▸ Work instruction
Reproduce exactly, from the data that follows, the line with "Within r²SCAN, LaBiAl2O6", the line with "Within GGA-PBEsol, Cd4As2S", and every line that lies between them.

#### Exercise material

Computed values

BaSrHfZrO6 in Pmmm, orthorhombic was studied in HSE, where its computed bandgap energy equals 4.92 eV.
VGe2Bi in R3m, rhombohedral was studied in LDA, where its net magnetic moment μ equals 0.31 μB/atom.
Within GGA-PBEsol, PbFCl-type neodymium oxychloride is found to have an a-axis lattice constant of 3.957 Å, a lattice parameter c of 6.701 Å, a calculated density of 6.195 g/cm3, an average distance from each atom to its closest neighbor of 2.553 Å, a shortest Cl–X distance (X in the first shell) of 3.063 Å and a longest Cl–neighbour distance in the first coordination sphere of 3.957 Å. In experiments on it, a = 4.025, c = 6.775 Å (PbFCl type, 298 K).
Ag2In in P6_3/mmc, hexagonal (under 10 GPa pressure) was studied in GGA-PBE, where its near-Fermi-level density of states (DOS, window half-width ≈ 0.2 eV) equals 0.210 states/eV per atom.
AgSbCl4 in C2/m, monoclinic ((100)-plane biaxial strain: +2%) was studied in vdW-DF-cx (remark: doubtful), where its hole conductivity effective mass (directional harmonic mean) equals 2.148 mₑ.
HfZrTi2O8 in C222, orthorhombic was studied in r²SCAN, where its computed smallest valence-to-conduction band gap at the same k-point equals 2.651 eV.
Ga3NSe3 in P-62m, hexagonal (under 1.5 GPa pressure) was studied in PBE+D3(BJ), where its volume change equals -10.27 %.
GeSnPCl in R3m, rhombohedral was studied in revTPSS (remark: doubtful: it includes the strain energy of another functional's geometry), where its formation energy equals -0.25 eV per atom.
Within PET-MAD-S 1.6 (machine-learned potential), In5GaP5Sb in P3m1, trigonal is found to have an elastic modulus C44 of 24.24 GPa, a polycrystalline Poisson's ratio ν (Hill average) of 0.299, a theoretical Vickers hardness (H_v, empirical model) of 4.316 GPa, a polycrystalline P-wave velocity of 4.524 km s⁻¹, an aggregate shear-wave velocity V_S of 2.422 km s⁻¹ and a Debye temperature from elastic constants of 271.4 K.
ordered InP0.75Sb0.25 in Amm2, orthorhombic (+1.2% axial strain in the [010] direction) was studied in LDA, where its energy relative to the unstrained structure equals 0.968 meV/atom and its longitudinal stress in uniaxial tension (+) or compression (−) equals 0.954 GPa.
Within PW91, gamma-TiCu (under 5 GPa pressure) is found to have a near-Fermi-level density of states (DOS, window half-width ≈ 0.2 eV) of 0.579 states/eV per atom and a mean Fermi velocity ⟨v_F⟩ of 3.951 10⁵ m/s.
PbSbAsO6 in P312 (-1% biaxial strain in the (0001) plane) was studied in GGA-PBE, where its energy relative to the unstrained structure equals 2.719 meV/atom and its avg. in-plane stress (+ = tension) equals -2.879 GPa.
Within GGA-PBE, PtCoO2 delafossite is found to have an average volume per atom of 10.5 A^3/atom.
ordered HgS0.5Se0.5 in P3m1, trigonal ((0001)-plane biaxial strain: -2.25%) was studied in GGA-PBE, where its average volume per atom equals 28.1 A^3/atom.
Within r²SCAN, LaBiAl2O6 in Fm-3m, cubic (constrained to the LaLuAl2O6 lattice) is found to have an electron effective mass of 0.26 mₑ.
W4GaAlC2 in P-6m2, hexagonal (constrained to the Cr4GaAlC2 lattice) was studied in GGA-PBE, where its near-Fermi-level density of states (DOS, window half-width ≈ 0.2 eV) equals 0.451 states/eV per atom.
Ge3TiO8 in C2/m (on the lattice of Ge3SiO8) was studied in GGA-PBE, where its electron effective mass equals 1.32 mₑ.
SnPbTe2 in P4/nmm was studied in GGA-PBE, where its computed bandgap energy equals 0.27 eV.
BaSrGa4Te8 in C2, monoclinic (-0.75% axial strain in the [001] direction) was studied in HSE06@PBE, where its computed bandgap energy equals 0.66 eV.
A two-dimensional crystal of Sc2As2SeS3Te2 (constrained to the Sc2Sb2SeS3Te2 lattice) was studied in HSE, where its computed bandgap energy equals 1.72 eV.
AlBi2FeO6 in R3, rhombohedral (constrained to the ScBi2FeO6 lattice) was studied in GGA-PBE (remark: doubtful), where its hole conductivity effective mass (directional harmonic mean) equals 2.565 mₑ.
Within GGA-PBEsol, Cd4As2S in P3m1, trigonal is found to have a calculated density of 5.259 g/cm3, an average distance from each atom to its closest neighbor of 2.514 Å, an a-axis lattice constant of 4.447 Å, a lattice parameter c of 11.65 Å and an average Cd-site bond length (first coordination sphere) of 2.657 Å.
LaBiIn2O6 in P-3m1, trigonal was studied in GGA-PBEsol, where its computed smallest valence-to-conduction band gap at the same k-point equals 2.414 eV.
Co4GeSi3 in R3 (+1.5% biaxial strain in the (0001) plane) was studied in GGA-PBE, where its average volume per atom equals 11.5 A^3/atom.
Within SCAN, Cs2SnAs2 in Ibam, orthorhombic is found to have a computed smallest valence-to-conduction band gap at the same k-point of 1.461 eV.
CdSnGe2O4 in P4mm, tetragonal was studied in rev-vdW-DF2, where its formation energy equals -1.07 eV per atom.
Pd5InAs in P4/mmm, tetragonal was studied in AM05, where its near-Fermi-level density of states (DOS, window half-width ≈ 0.2 eV) equals 0.183 states/eV per atom.
Within r²SCAN, AgP3 in Pm-3m is found to have a computed bandgap energy of 0.00 eV.
rock-salt silver chloride in Fm-3m, cubic (relaxed from the rocksalt structure) was studied in HSE06@PBE, where its computed bandgap energy equals 2.35 eV. In the lab, it shows a band gap of 3.0 eV.
Within RPBE, fluorite-type platinum dialuminide ((001)-plane biaxial strain: -1%) is found to have a computed bandgap energy of 0.00 eV. When unstrained PtAl2 (Fm-3m) is measured, the band gap is 0 eV (a metal, no gap).
Ga6PAs3Sb2 in P3m1, trigonal was studied in r²SCAN, where its average volume per atom equals 20.2 A^3/atom.
YNbO4 (yttrium niobate) in Cmmm, orthorhombic was studied in MACE-MPA-0 (machine-learned potential), where its bulk modulus B_0 equals 161 GPa.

########

▸ Reply
Within r²SCAN, LaBiAl2O6 in Fm-3m, cubic (constrained to the LaLuAl2O6 lattice) is found to have an electron effective mass of 0.26 mₑ.
W4GaAlC2 in P-6m2, hexagonal (constrained to the Cr4GaAlC2 lattice) was studied in GGA-PBE, where its near-Fermi-level density of states (DOS, window half-width ≈ 0.2 eV) equals 0.451 states/eV per atom.
Ge3TiO8 in C2/m (on the lattice of Ge3SiO8) was studied in GGA-PBE, where its electron effective mass equals 1.32 mₑ.
SnPbTe2 in P4/nmm was studied in GGA-PBE, where its computed bandgap energy equals 0.27 eV.
BaSrGa4Te8 in C2, monoclinic (-0.75% axial strain in the [001] direction) was studied in HSE06@PBE, where its computed bandgap energy equals 0.66 eV.
A two-dimensional crystal of Sc2As2SeS3Te2 (constrained to the Sc2Sb2SeS3Te2 lattice) was studied in HSE, where its computed bandgap energy equals 1.72 eV.
AlBi2FeO6 in R3, rhombohedral (constrained to the ScBi2FeO6 lattice) was studied in GGA-PBE (remark: doubtful), where its hole conductivity effective mass (directional harmonic mean) equals 2.565 mₑ.
Within GGA-PBEsol, Cd4As2S in P3m1, trigonal is found to have a calculated density of 5.259 g/cm3, an average distance from each atom to its closest neighbor of 2.514 Å, an a-axis lattice constant of 4.447 Å, a lattice parameter c of 11.65 Å and an average Cd-site bond length (first coordination sphere) of 2.657 Å.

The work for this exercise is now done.